Your objective: According to the ensembleHTE overview, which function serves as the entry point for predicting an outcome when no treatment structure is needed?

Ensemble Methods for Learning Features of Heterogeneous Treatment Effects • ensembleHTE

Overview

ensembleHTE detects and characterizes heterogeneous treatment effects (HTE) in randomized experiments, and supports standard prediction tasks with valid downstream inference. It uses repeated cross-fitting—where every observation is used for both training and evaluation—and combines predictions from multiple ML algorithms to produce stable estimates and avoid the multiple-testing issues that arise from having to pick a single best algorithm.

Two main entry points:

ensemble_hte() — estimate heterogeneous treatment effects.
ensemble_pred() — predict an outcome (no treatment structure needed).

A suite of analysis functions—blp(), gates(), gavs(), clan(), and their restricted counterparts—lets you test for heterogeneity, characterize who is in each group, and compare targeting strategies.

For the statistical foundations, see Fava (2025).

Information supplied:
First-principles data

We ran r2SCAN (VASP) on Al_Si at the ISF on the (111) plane in silicon in Fd-3m (net charge -1 e) (remark: not checked against measurements) and found that its segregation energy at the site closest to the fault plane (negative = bound) is -0.053 eV.
We ran DFT-r2SCAN on Hf<sub>0.5</sub>Zr<sub>0.5</sub>O<sub>2</sub> (polar orthorhombic, Pca2_1) with Y on 6.25% of cation sites and O-site vacancies of which 1.56% of O sites are compensating and 1.56% uncompensated (no applied stress, one quasirandom Hf<sub>15</sub>Zr<sub>15</sub>Y<sub>2</sub>O<sub>62</sub> supercell, lowest-energy route found for polarity inversion of 32 f.u., path unconstrained) (remark: not checked against measurements; its saddle is one of uniform reversal; a path that begins at a vacancy wasn't tried) and found that its activation barrier for ferroelectric switching is 32.8 meV per formula unit.
When PF<sub>3</sub> adsorbed on Al/Rh-terminated RhAl(110) (cell cross-section 1.01 nm^2) is calculated with rev-vdW-DF2, the work function Φ at 1.0 nm⁻² is 5.18 eV, the layer-averaged Bader charge of the adsorbates at a surface density of 1.0 nm⁻² is -0.03 e, the work function Φ at 2.0 nm⁻² is 5.25 eV, the layer-averaged Bader charge of the adsorbates at a surface density of 2.0 nm⁻² is -0.02 e, the work function Φ at 3.0 nm⁻² is 5.28 eV and the layer-averaged Bader charge of the adsorbates at a surface density of 3.0 nm⁻² is -0.01 e.
When an O atom (bonded to 2 In and 1 Ga; 1.77 Å from the defect) at interstitial H (charge -1; as a hydroxyl; nearest metals In at 2.6 Å, In at 2.8 Å, In at 2.8 Å, In at 2.9 Å and Ga at 3.0 Å) in In-Ga-O in the amorphous phase (In:Ga at. ratio 3:1) is calculated with LAK on r2SCAN geometries (remark: such values missed their lab check; a learned potential made the glass; the structure isn't a minimum in HSE06; it may ionize in a larger cell; metals trap two of the electrons, and in HSE06 such forms are almost never as stable as charge +1; includes a lasting rearrangement of the glass), the NQCC C_Q for ¹⁷O is 4.66 MHz.
We ran B2GP-PLYP-D3(BJ)//ωB97X-D3(BJ) on the ionizing electron collision with gas-phase CH<sub>2</sub>=NH that yields the HCNH cation, a neutral H atom and 2 free electrons (parent molecule: methanimine) (remark: this method's mean absolute error is over its lab check's limit) and found that its E<sub>th</sub> (thermochemical, 0 K) is 10.98 eV.
We ran DFT-r2SCAN on RuAl in Pm-3m (in shear on (110) along [001], other stresses relaxed) (remark: run without spin, though a magnetic state lies lower at the highest stress; past the first instability in r2SCAN) and found that its shear force per unit deformed area at 21% shear strain is 18.7 GPa, its shear force per unit deformed area at 24.5% shear strain is 18.7 GPa and its shear force per unit deformed area at 28% shear strain is 18.3 GPa.
When AlBr<sub>2</sub>⁺ formation from gaseous AlClBr<sub>2</sub>⁺ by neutral loss of Cl is calculated with ωB97M-V//ωB97X-D3(BJ) (remark: not checked against measurements), the fragmentation energy at 0 K is 1.90 eV.
When the hcp Ru(0001) / about 10 Å of melt-quenched TaN / hcp Ru(0001) junction (lowest-energy structure of 3 small-cell samples, stack written from bottom to top, close-packed directions parallel) is calculated with DFT-r2SCAN (remark: a learned potential made the glass), the mean Bader charge of the interlayer's Ta atoms is 1.77 e and the mean Bader charge of the interlayer's N atoms is -1.65 e.
We ran r2SCAN+rVV10 on a Ta atom (bonded to 5 F, and to Ru of the surface) of intact adsorbed TaF5 on clean Ru(0001) surface (0.99 nm⁻² coverage) and found that its distance from Ta to its nearest bonded F neighbour is 1.87 Å, its distance from Ta to its farthest bonded F neighbor is 2.00 Å, its length of the Ta-Ru bond to the substrate is 2.69 Å and its perpendicular height above the outermost heavy atom of the adsorbate-free substrate is 2.5 Å.
We ran r2SCAN + T-matrix and Boltzmann transport on Y<sub>Zn</sub> in wurtzite zinc(II) oxide (q = +1, w/o free-carrier scattering, directional avg.) (remark: this method missed its lab check on dopants that give free carriers; the defect's scattering is probably a little low) and found that its n<sub>defect</sub> for a 10% reduction in κ<sub>L</sub> at 300 K is 1.1e+19 cm⁻³ and its n<sub>defect</sub> for a 50% reduction in κ<sub>L</sub> at 300 K is 2.3e+20 cm⁻³.
We ran ωB97M-V//ωB97X-D3(BJ) on the gas-phase dissociative ionization e⁻ + Ga(tBu) → Ga + tBu⁺ + 2 e⁻ (remark: not checked against measurements) and found that its E<sub>th</sub> (thermochemical, 0 K) is 8.74 eV.
We ran DFT-r2SCAN on the Σ7 (21-30)[0001] symmetric tilt grain boundary in hcp Ti (remark: this method missed its lab check; a lower structure may exist; may depend on the cell's size) and found that its grain boundary energy per unit area is 0.486 J/m2 and its excess volume divided by interface area, δV is -0.04 Å.
We ran detailed balance with unit sticking on RPBE//rev-vdW-DF2 on SiF2I2 adsorbed on Si-terminated Mo3Si(110) (remark: the same calculation in rev-vdW-DF2 missed its lab check on binding energies; some starts fell apart, so it may be short-lived) and found that its log10 of the thermal desorption rate constant k<sub>des</sub> in s⁻¹ at 200 °C is 12.2, its log10 of the thermal desorption rate constant k<sub>des</sub> in s⁻¹ at 300 °C is 13.0 and its log10 of the thermal desorption rate constant k<sub>des</sub> in s⁻¹ at 400 °C is 13.5.
When Si_Ir at the ISF on the (111) plane in iridium in Fm-3m is calculated with DFT-r2SCAN, the Bader charge of Si at the site nearest the fault plane is 1.01 e, the shortest interatomic distance from Si at the site adjacent to the fault plane (closest site) is 2.662 Å, the Q<sub>Bader</sub>(Si), far from the fault is 1.00 e, the distance between Si and its closest neighboring atom, far from the fault is 2.69 Å and the V<sub>rel</sub> (far from the fault) is -1.8 Å3.
We ran r2SCAN+rVV10 on wurtzite Al<sub>0.75</sub>Sc<sub>0.25</sub>N containing 8.33 at.% lutetium relative to total cations (no applied stress, one quasirandom Al<sub>32</sub>Sc<sub>12</sub>Lu<sub>4</sub>N<sub>48</sub> supercell, lowest-energy route found for polarity inversion of 48 f.u., path unconstrained) (remark: not checked against measurements) and found that its activation barrier for ferroelectric switching is 67.0 meV per formula unit.
We ran LAK ΔSCF on r2SCAN geometries on an O atom (bonded to 1 W at 1.85 Å and 1 Hf at 1.96 Å with an angle of 126°; 1.5 Å into the orthorhombic Hf0.5Zr0.5O2 from the electrode's outer plane that the polarization points away from) in a stack of orthorhombic Hf<sub>0.5</sub>Zr<sub>0.5</sub>O<sub>2</sub> sandwiched between W(001) electrodes with 6.0 additional O atoms/nm² (remark: atoms' shifts narrowly missed their lab check; one small model of the interface; the stack has a lower, rebuilt form; the shift's zero is unsure by a few tenths of an eV) and found that its O 1s BE shift (vs. mean line in orthorhombic Hf<sub>0.5</sub>Zr<sub>0.5</sub>O<sub>2</sub>, 3–5.5 Å from the metal) is -0.58 eV.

Response box: ensemble_pred()